Israel’s major ally, the US, has a number of bases in the region including in Syria and Iraq. These have already come under attack from terrorist groups since the US began supporting Israel, injuring over 25 US troops. These attacks will increase for which the US needs to be prepared. It is inducting additional anti-missile systems into the region.
Finally, has Israel determined its end state, which is essential prior to launch of operations. Will its operations be confined to just north Gaza or complete Gaza? Will it intend to administer the region it occupies or vacate? If it vacates, who would take responsibility for administration, the Palestinian Authority, UN or an organization created by Israel? Will the Hamas leadership be destroyed by an offensive or will it re-emerge in a few years even stronger as has been happening? Unless these are considered, rushing into an offensive is not the answer.
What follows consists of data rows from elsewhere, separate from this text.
Calculated properties

Crystal & Space group & Case & Theory & Result & experiment \\
\hline
GaAl2B2N5 & Cm & Mg substituting for Al (site 1 of 2), 25% Mg & PBEsol & lattice constant a 15.14 Å; lattice constant b 2.842 Å; lattice parameter c 4.247 Å; average distance from the dopant site to its 4 nearest neighbors 2.000 Å; ΔV$_{atom}$/V$_{atom}$ 1.633 % & - \\
ordered Mg$_{0.5}$Zn$_{0.5}$Te & R3m & aluminum incorporated on the zinc sublattice (AlZn) (site 1 of 2), site fraction 1/8 & r²SCAN & lattice constant a 4.476 Å; lattice parameter c 43.58 Å; average distance from the dopant site to its 4 nearest neighbors 2.718 Å; ΔV$_{atom}$/V$_{atom}$ 1.281 % & - \\
AgO & P42/mmc & B substituting for O, under -0.8% of biaxial strain in the (001) plane, 12.5% B & PBEsol & lattice constant a 3.201 Å; lattice parameter c 5.522 Å; average distance from the dopant site to its 4 nearest neighbors 2.085 Å; ΔV$_{atom}$/V$_{atom}$ -0.029 % & - \\
Mg$_2$SiO$_4$ & P$\bar{3}$m1 & sodium incorporated on the magnesium sublattice (NaMg) (site 1 of 2), dopant: Na, 25% & PBEsol & lattice constant a 5.991 Å; lattice parameter c 4.936 Å; average distance from the dopant site to its 6 nearest neighbors 2.279 Å; ΔV$_{atom}$/V$_{atom}$ 4.467 % & - \\
CdI2-type HfS$_2$ & - & chlorine incorporated on the sulfur sublattice (ClS), dopant: Cl, 12.5% & PBE+D3(BJ) & lattice constant a 3.579 Å; lattice parameter c 5.836 Å; average distance from the dopant site to its 3 nearest neighbors 2.646 Å; ΔV$_{atom}$/V$_{atom}$ -0.315 % & - \\
ordered InP$_{0.5}$As$_{0.5}$ & P$\bar{4}$m2 & lead incorporated on the indium sublattice (PbIn) (next to 4 P), dopant: Pb, 12.5% & LDA & lattice constant a 4.227 Å; lattice parameter c 11.92 Å; average distance from the dopant site to its 4 nearest neighbors 2.684 Å; ΔV$_{atom}$/V$_{atom}$ 2.977 % & - \\
ordered Ga$_{0.25}$Al$_{0.75}$N & P$\bar{4}$3m & zinc incorporated on the aluminum sublattice (ZnAl), site fraction 1/12 & PBEsol & lattice constant a 4.419 Å; average distance from the dopant site to its 4 nearest neighbors 2.002 Å; ΔV$_{atom}$/V$_{atom}$ 0.823 % & - \\
SmScIr4 & F-43m & - & PBEsol & lattice constant a 7.439 Å; ρ$_{calc}$ 15.56 g/cm³; mean nearest-neighbor separation 2.778 Å; mean interatomic distance between iridium and its 6 nearest neighbouring atoms 2.630 Å & - \\
beta-Si$_3$N$_4$ & - & carbon incorporated on the nitrogen sublattice (CN) (site 2 of 2), site fraction 1/16 & PBE & lattice constant a 7.723 Å; lattice parameter c 2.920 Å; average distance from the dopant site to its 3 nearest neighbors 1.824 Å; ΔV$_{atom}$/V$_{atom}$ 1.448 % & - \\
skutterudite LaOs$_4$As$_{12}$ & - & phosphorus incorporated on the arsenic sublattice (PAs), site fraction 1/24 & r²SCAN & lattice constant a 8.557 Å; average distance from the dopant site to its 4 nearest neighbors 2.452 Å; ΔV$_{atom}$/V$_{atom}$ -0.651 % & - \\
hexagonal Rb$_3$Sb & P6$_3$/mmc & tin incorporated on the antimony sublattice (SnSb), site fraction 1/6 & PBEsol & lattice constant a 6.308 Å; lattice parameter c 11.27 Å; average distance from the dopant site to its 11 nearest neighbors 3.964 Å; ΔV$_{atom}$/V$_{atom}$ 1.907 % & - \\
BaB2S4 & Cc & - & PBEsol & lattice constant a 6.654 Å; lattice constant b 15.64 Å; lattice parameter c 6.006 Å & a = 6.646, b = 15.7, c = 6.031 Å (diffraction structure determination, on the paper's own axes) \\
Si$_4$CGe$_3$ & R3m & aluminum incorporated on the silicon sublattice (AlSi) (site 1 of 4), dopant: Al, 25% & r²SCAN & lattice constant a 3.672 Å; lattice parameter c 38.38 Å; average distance from the dopant site to its 4 nearest neighbors 2.452 Å; ΔV$_{atom}$/V$_{atom}$ 1.000 % & - \\
Ge5Si3 & P3m1 & - & PBE & lattice constant a 3.979 Å; lattice parameter c 13.04 Å & - \\
GdScO$_3$ & Pnma & - & PBE & lattice constant a 5.774 Å; lattice constant b 8.015 Å; lattice parameter c 5.510 Å; ρ$_{calc}$ 6.517 g/cm³; mean nearest-neighbor separation 2.139 Å; shortest interatomic contact 2.096 Å & a = 5.481, c = 7.929 Å (orthorhombic perovskite, Pbnm setting, on the paper's own axes), density 6.638 g/cm³ (perovskite, from unit-cell volume) \\
In$_4$Ga$_3$P$_6$As & Cm & - & r²SCAN & lattice constant a 17.72 Å; lattice constant b 4.054 Å; lattice parameter c 9.944 Å & - \\
PtCuAl$_4$ & I422 & ruthenium incorporated on the platinum sublattice (RuPt), site fraction 1/4 & PBEsol & lattice constant a 6.069 Å; lattice parameter c 4.938 Å; average distance from the dopant site to its 10 nearest neighbors 2.543 Å; ΔV$_{atom}$/V$_{atom}$ -0.538 % & - \\
L21 VCo$_2$Sn & - & manganese incorporated on the vanadium sublattice (Mn$_{\mathrm{V}}$), site fraction 1/8 & PBE & lattice constant a 6.015 Å; average distance from the dopant site to its 8 nearest neighbors 2.633 Å; ΔV$_{atom}$/V$_{atom}$ -0.071 % & - \\
HfSnO$_4$ & Cmmm & - & PBEsol & lattice constant a 6.774 Å; lattice constant b 6.825 Å; lattice parameter c 3.195 Å; ρ$_{calc}$ 8.122 g/cm³; mean nearest-neighbor separation 2.073 Å; mean interatomic distance between tin and its 6 nearest neighbouring atoms 2.078 Å & - \\
calcite-type ScBO$_3$ & R$\bar{3}$c & - & PBE & lattice constant a 4.793 Å; lattice parameter c 15.46 Å & a = 4.754, c = 15.277 Å (powder, X-ray diffraction at ambient conditions) \\
Pb$_3$Sn$_2$S$_5$ & C2/m & arsenic incorporated on the sulfur sublattice (AsS) (site 2 of 3), site fraction 1/15 & PBE & lattice constant a 13.94 Å; lattice constant b 4.200 Å; lattice parameter c 10.29 Å; average distance from the dopant site to its 6 nearest neighbors 2.942 Å; ΔV$_{atom}$/V$_{atom}$ -0.680 % & - \\
ordered Cd$_{0.75}$Hg$_{0.25}$Se$_{0.25}$Te$_{0.75}$ & R3m & - & LDA & lattice constant a 8.966 Å; lattice parameter c 10.95 Å; ρ$_{calc}$ 6.533 g/cm³; mean nearest-neighbor separation 2.694 Å; mean interatomic distance between selenium and its 4 nearest neighbouring atoms 2.652 Å & - \\
MnNiTe$_2$ & R3m & - & rev-vdW-DF2 & lattice constant a 3.933 Å; lattice parameter c 20.71 Å; ρ$_{calc}$ 6.625 g/cm³; mean nearest-neighbor separation 2.559 Å; avg. interlayer spacing 6.903 Å & - \\
γ-CuBr & F$\bar{4}$3m & - & PBEsol & lattice constant a 5.609 Å & a = 5.68 Å (cubic) \\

The next issue is whether Israel has the ability to handle multiple fronts in case the offensive bogs down. Hezbollah will definitely activate the northern border. While nations may not join the war, terrorist groups from different parts of the region would wade in. Can Israel contain them? The entry of the US into the war would drag in other nations, hence it may not participate but provide support. Will that be sufficient. These are issues which would be under consideration at different levels in Israel.
Israel is aware that it cannot fail or be bogged down. Excessive casualties are equally unacceptable. Its intelligence has to be spot on, troops prepared and contingencies rehearsed. Announcing a ground offensive and deploying troops for it, as a threat in being, is the easier part, launching it is more difficult. It is this dilemma which is causing a delay. Israel is hoping that talks for permitting aid in return for hostages would succeed. If that happens, it could launch operations with greater firepower to contain Hamas in a limited area of north Gaza and subsequently claim success.